The Brunswick House, known colloquially as the "Brunny" and sometimes advertised as "Ye Olde Brunswick House", was a well known pub in the Toronto neighbourhood The Annex.
At its closure in 2016, the Brunswick House was one of the oldest such establishments still in operation in Toronto, as it was founded in 1876. Located at Bloor Street and Brunswick, the Brunny has served different clientele over the years.
The Brunswick House, was established by Benjamin Hinchcliffe, who had previously owned a series of hotels including St. George’s at Yonge and Richmond and the Osgoode House at Queen and York. He used proceeds from selling land he owned on Chestnut Street to assemble a package of properties on which the construction of the Brunswick House began in 1874.
The original Brunswick House was described in assessment rolls as a two-storey, rough stone 15-by-30-foot building with a separate stable.
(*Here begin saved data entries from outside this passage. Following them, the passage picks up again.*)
Cl -14.739 0.86 -3.509
Cl -10.995 -0.454 -3.439
Cl -14.937 -2.821 -2.852
Cl -17.977 -0.993 -2.718
Lu -12.495 -2.152 -2.224
Cl -10.315 5.323 -2.216
Cl -8.185 -3.014 -2.141
Lu -5.924 1.105 -2.031
Lu -12.46 1.328 -2.045
Lu -15.555 -0.691 -1.453
Cl -13.799 3.535 -1.328
Cl -6.9 3.651 -1.329
Cl -11.798 -4.51 -1.23
Lu -9.283 -0.741 -1.186
Lu -6.061 -2.355 -0.813
Lu -8.243 5.971 -0.774
Cl -10.253 2.065 -0.721
Cl -16.905 1.575 -0.571
Cl -3.504 1.675 -0.622
Pt -13.225 -0.417 -0.131
Pt -7.015 -0.06 0.034
Cl -16.958 -1.725 0.697
Cl -3.433 -1.737 0.654
Lu -11.384 -2.532 0.795
Lu -14.483 2.044 0.767
Lu -12.456 -6.051 0.889
Lu -7.815 2.312 0.855
Cl -9.131 4.618 1.385
Lu -4.907 0.486 1.494
Lu -11.283 0.653 1.471
Cl -10.2 -4.844 1.851
Cl -13.518 -3.801 2.008
Lu -14.555 -1.375 1.989
Lu -8.229 -1.077 2.114
Cl -12.512 2.878 2.169
Cl -5.673 2.915 2.198
Cl -2.529 0.912 2.88
Cl -9.193 1.318 3.032
Cl -12.599 -0.769 3.726
Cl -5.96 -0.514 3.711
Cl -15.793 -2.343 4.289
Cl -7.945 3.831 5.144
Lu -13.606 -2.095 5.872
Lu -5.517 4.297 6.375

Lu in place of one Cl atom (Cl29Lu19Pt3, charge -1, atomic moments summing to 0.5 μB), loosely relaxed in r2SCAN+rVV10:
51
Lattice="-3.511 4.8981 7.8649 -5.818 3.2913 -7.8603 -11.216 -8.2129 -0.0141" pbc="T T T"
Lu -15.022 -4.142 -6.379
Cl -12.249 -0.574 -6.411
Lu -6.877 2.263 -5.808
Cl -12.495 -3.973 -5.127
Cl -4.734 2.543 -4.216
Cl -7.936 0.912 -3.813
Cl -14.659 0.744 -3.524
Cl -10.968 -0.793 -3.085
Cl -17.937 -1.06 -2.702
Cl -14.903 -3.004 -2.373
Cl -11.741 -4.881 -2.05
Lu -6.032 1.065 -2.088
Lu -12.396 1.193 -2
Cl -8.044 -3.326 -1.941
Lu -12.461 -2.396 -1.525
Lu -15.512 -0.696 -1.384
Cl -7.014 3.653 -1.421
Cl -13.774 3.511 -1.335
Lu -9.339 -1.245 -0.833
Lu -8.287 6.007 -0.765
Lu -5.988 -2.362 -0.683
Cl -3.584 1.706 -0.708
Cl -16.856 1.573 -0.585
Cl -10.385 2.357 -0.604
Pt -11.214 -8.082 -0.034
Pt -13.274 -0.295 0.023
Pt -7.076 -0.065 0.018
Lu -12.34 -5.727 0.504
Cl -17.037 -1.725 0.678
Cl -3.477 -1.674 0.661
Lu -7.948 2.318 0.73
Lu -14.467 2.059 0.823
Lu -11.231 0.775 1.43
Cl -9.04 4.744 1.449
Lu -11.282 -2.488 1.509
Lu -4.978 0.579 1.47
Lu -14.619 -1.375 2.023
Cl -13.641 -3.85 2.111
Cl -5.8 2.971 2.096
Cl -10.25 -5.034 2.154
Lu -8.253 -0.949 2.214
Cl -12.555 2.855 2.363
Cl -2.544 1.078 2.71
Cl -9.184 1.491 3.037
Cl -12.456 -0.999 3.662
Cl -5.832 -0.667 3.699
Cl -15.966 -2.632 4.128
Cl -7.988 3.825 5.16
Cl -4.523 2.06 5.598
Lu -13.723 -2.172 5.694
Lu -5.574 4.3 6.37

Lu in place of one Cl atom (Cl29Lu19Pt3, charge -3, atomic moments summing to 0.5 μB), relaxed in r2SCAN+rVV10:
51
Lattice="-3.511 4.8981 7.8649 -5.818 3.2913 -7.8603 -11.216 -8.2129 -0.0141" pbc="T T T"
Lu -15.019 -4.139 -6.451
Cl -12.193 -0.565 -6.378
Lu -6.881 2.329 -5.841
Cl -12.531 -3.978 -5.117
Cl -4.747 2.576 -4.243
Cl -7.887 0.898 -3.861
Cl -14.689 0.742 -3.507
Cl -10.971 -0.87 -3.017
Cl -17.9 -1.092 -2.662
Cl -14.959 -2.986 -2.389
Cl -11.275 -4.744 -2.139
Lu -6.017 1.069 -2.092
Cl -7.947 -3.33 -1.999
Lu -12.419 1.121 -1.993
Lu -12.545 -2.496 -1.381
Cl -7.071 3.663 -1.447
Lu -15.531 -0.692 -1.327
Cl -13.757 3.503 -1.313
Lu -9.338 -1.355 -0.775
Lu -8.332 6.041 -0.786
Lu -5.971 -2.36 -0.664
Cl -3.598 1.739 -0.709
Cl -16.817 1.607 -0.565
Cl -10.416 2.357 -0.612
Pt -11.231 -8.036 -0.098
Pt -13.316 -0.282 0.05
Pt -7.062 -0.065 -0.002
Lu -12.26 -5.535 0.367
Cl -17.103 -1.701 0.702
Cl -3.474 -1.669 0.659
Lu -8.001 2.288 0.702
Lu -14.458 2.043 0.867
Lu -11.253 0.734 1.433
Cl -9.068 4.762 1.419
Lu -5.006 0.583 1.485
Lu -11.211 -2.532 1.567
Lu -14.566 -1.425 2.074
Cl -5.834 2.993 2.072
Cl -10.192 -5.084 2.165
Lu -8.284 -1.004 2.173
Cl -13.625 -3.891 2.348
Cl -12.517 2.878 2.365
Cl -2.606 1.022 2.772
Cl -9.199 1.505 3.013
Cl -12.308 -1.049 3.64
Cl -5.823 -0.722 3.704
Cl -16.187 -2.48 4.114
Cl -7.998 3.82 5.127
Lu -13.838 -2.245 5.496
Cl -4.615 2.077 5.616
Lu -5.62 4.369 6.36

Pt in place of one Lu atom (Cl30Lu17Pt4, charge +1, atomic moments summing to 1.2 μB), loosely relaxed in r2SCAN+rVV10:
51
Lattice="-3.511 4.8981 7.8649 -5.818 3.2913 -7.8603 -11.216 -8.2129 -0.0141" pbc="T T T"
Pt -5.858 3.209 -7.547
Lu -14.982 -4.235 -6.08
Lu -6.613 1.959 -5.19
Cl -12.531 -3.817 -4.948
Cl -9.102 1.331 -4.416
Cl -4.369 2.458 -4.002
Cl -11.256 -0.953 -2.835
Pt -6.108 0.354 -2.66
Cl -18.176 -1.007 -2.631
Lu -8.639 -0.165 -2.327
Cl -14.729 -2.889 -2.208
Cl -8.162 -2.739 -2.177
Lu -12.638 1.272 -2.008
Cl -10.301 5.157 -2.041
Lu -5.728 -2.132 -1.465
Lu -15.691 -0.581 -1.5
Cl -11.387 -4.665 -1.206
Cl -7.049 3.669 -1.224
Lu -12.631 -2.22 -0.801
Cl -10.145 1.703 -0.737
Lu -8.307 5.912 -0.599
Cl -3.289 1.54 -0.457
Cl -17.165 1.711 -0.515
Pt -6.759 0.089 -0.144
Pt -13.679 0.045 0.031
Cl -3.673 -1.898 0.268
Cl -17.133 -1.665 0.764
Cl -10.322 -1.743 0.787
Lu -7.819 2.298 0.795
Lu -14.701 2.304 0.875
Lu -12.285 -6.016 1.015
Cl -6.697 -3.382 1.017
Cl -13.554 -3.603 1.367
Lu -4.615 0.309 1.551
Lu -11.655 0.581 1.554
Cl -9.135 4.485 1.567
Lu -7.983 -1.24 1.833
Cl -5.551 2.707 1.961
Lu -14.716 -1.223 2.064
Cl -10.149 -5.201 2.331
Cl -12.552 2.95 2.26
Cl -9.209 1.018 2.737
Cl -2.421 1.124 3.021
Cl -6.157 -0.5 3.596
Cl -12.636 -0.839 3.762
Cl -8.897 -2.487 4.161
Cl -15.723 -2.533 4.328
Cl -7.366 3.299 4.693
Lu -13.707 -2.1 6.039
Cl -8.247 0.258 6.391
Lu -5.521 4.19 6.426

Pt in place of one Lu atom (Cl30Lu17Pt4, charge +3), relaxed in r2SCAN+rVV10:
51
Lattice="-3.511 4.8981 7.8649 -5.818 3.2913 -7.8603 -11.216 -8.2129 -0.0141" pbc="T T T"
Pt -5.881 3.223 -7.544
Lu -14.959 -4.152 -5.977
Lu -6.602 1.887 -5.146
Cl -12.512 -3.81 -4.905
Cl -8.134 4.336 -4.877
Cl -9.178 1.326 -4.685
Cl -4.409 2.526 -3.96
Cl -14.648 0.799 -3.629
Cl -11.45 -1.008 -2.915
Lu -8.784 -0.472 -2.843
Pt -6.334 0.293 -2.653
Cl -18.206 -0.926 -2.562
Cl -8.23 -2.908 -2.055
Cl -14.76 -2.824 -2.143
Cl -10.252 5.272 -2.144
Lu -12.543 1.304 -1.919
Lu -5.776 -2.224 -1.622
Lu -15.689 -0.513 -1.43
Cl -6.994 3.803 -1.265
Cl -11.399 -4.654 -1.194
Cl -9.828 1.404 -0.991
Lu -12.646 -2.217 -0.756
Lu -8.338 5.981 -0.591
Cl -3.31 1.502 -0.465
Cl -17.157 1.766 -0.427
Pt -6.735 0.014 -0.088
Cl -3.789 -1.823 0.085
Pt -13.641 0.084 0.11
Lu -7.706 2.339 0.691
Cl -17.197 -1.562 0.814
Cl -10.279 -1.759 0.865
Lu -12.283 -6.021 0.962
Lu -14.653 2.356 0.97
Cl -6.633 -3.359 1.092
Cl -13.553 -3.632 1.379
Cl -9.141 4.475 1.483
Lu -4.621 0.29 1.615
Lu -11.611 0.491 1.688
Cl -5.496 2.717 1.949
Lu -7.954 -1.284 1.957
Lu -14.737 -1.232 2.095
Cl -10.247 -5.2 2.395
Cl -9.131 1.079 2.648
Cl -12.495 2.91 2.567
Cl -6.16 -0.416 3.689
Cl -12.612 -0.872 3.803
Cl -15.707 -2.457 4.357
Cl -7.434 3.391 4.585
Lu -13.654 -2.005 6.046
Lu -5.589 4.225 6.295
Cl -8.283 0.226 6.399

Pt in place of one Lu atom (Cl30Lu17Pt4, charge -1), relaxed in r2SCAN+rVV10:
51
Lattice="-3.511 4.8981 7.8649 -5.818 3.2913 -7.8603 -11.216 -8.2129 -0.0141" pbc="T T T"
Pt -5.85 3.189 -7.472
Lu -15.005 -4.283 -6.06
Cl -15.99 -1.937 -5.476
Lu -6.43 1.747 -5.243
Cl -12.549 -3.806 -4.886
Cl -8.875 1.572 -4.205
Cl -4.225 2.358 -3.98
Cl -14.674 0.838 -3.615
Lu -8.336 -0.583 -2.903
Pt -5.872 0.205 -2.769
Cl -11.127 -0.898 -2.663
Cl -18.132 -0.953 -2.631
Cl -7.765 -3.129 -2.543
Cl -14.672 -2.87 -2.149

The hotel originally served early immigrants, wagoners, and labourers who were in need of lodging, food, drink, and a place to stable their horses. The taproom was also used as a ballroom and meeting hall, under the name "Hinchcliff's Hall".
By 1889, the hotel and stable were enlarged and sold to Emma Jury and her husband, a tailor. It was sold, in turn, in 1907 to Edward Jackson who commissioned architect Wilson Siddall to design a new Brunswick House, renamed the Brunswick Hotel, as a three-storey establishment with its large windows, moulded decorations and heavy cornice, to replace the previous building.
In 1920, the Brunswick Hotel was purchased by Kate Davidson, who renamed it “Ye Olde Brunswick House.” Under the Ontario Temperance Act of 1916, alcohol could only be sold by prescription for personal use by guests in their hotel rooms or private residence while only light beer with a maximum of 4.4% alcohol could be sold in the tavern itself. Davidson was fined several times for selling beer that had more alcohol content than allowed in the years before the Act was repealed in 1927.
The Brunswick House was purchased in 1961 by Morris and Albert Nightingale, and managed by Albert, under whose direction the establishment became known for its cheap beer, and sold the greatest volume of alcohol of any tavern in the province. The downstairs of the tavern, nicknamed 'Pickle Alley", held pickle eating contests, the Mrs. Brunswick pageant, and was known for its often eccentric regular entertainers, catering to an older working class crowd.
By the 1970s and 1980s, the upstairs room, known as Albert's Hall after Albert Nightingale, became known as a venue for jazz and the blues in particular, and played host to musicians such as Blossom Dearie, Cab Calloway, Gordon Lightfoot, Oscar Peterson, Muddy Waters, Loretta Lynn, the Climax Jazz Band, Downchild, Blind John Davis, Dr. McJazz, Etta James, Stevie Ray Vaughan, Buddy Guy, Jeff Healey and k.d. lang.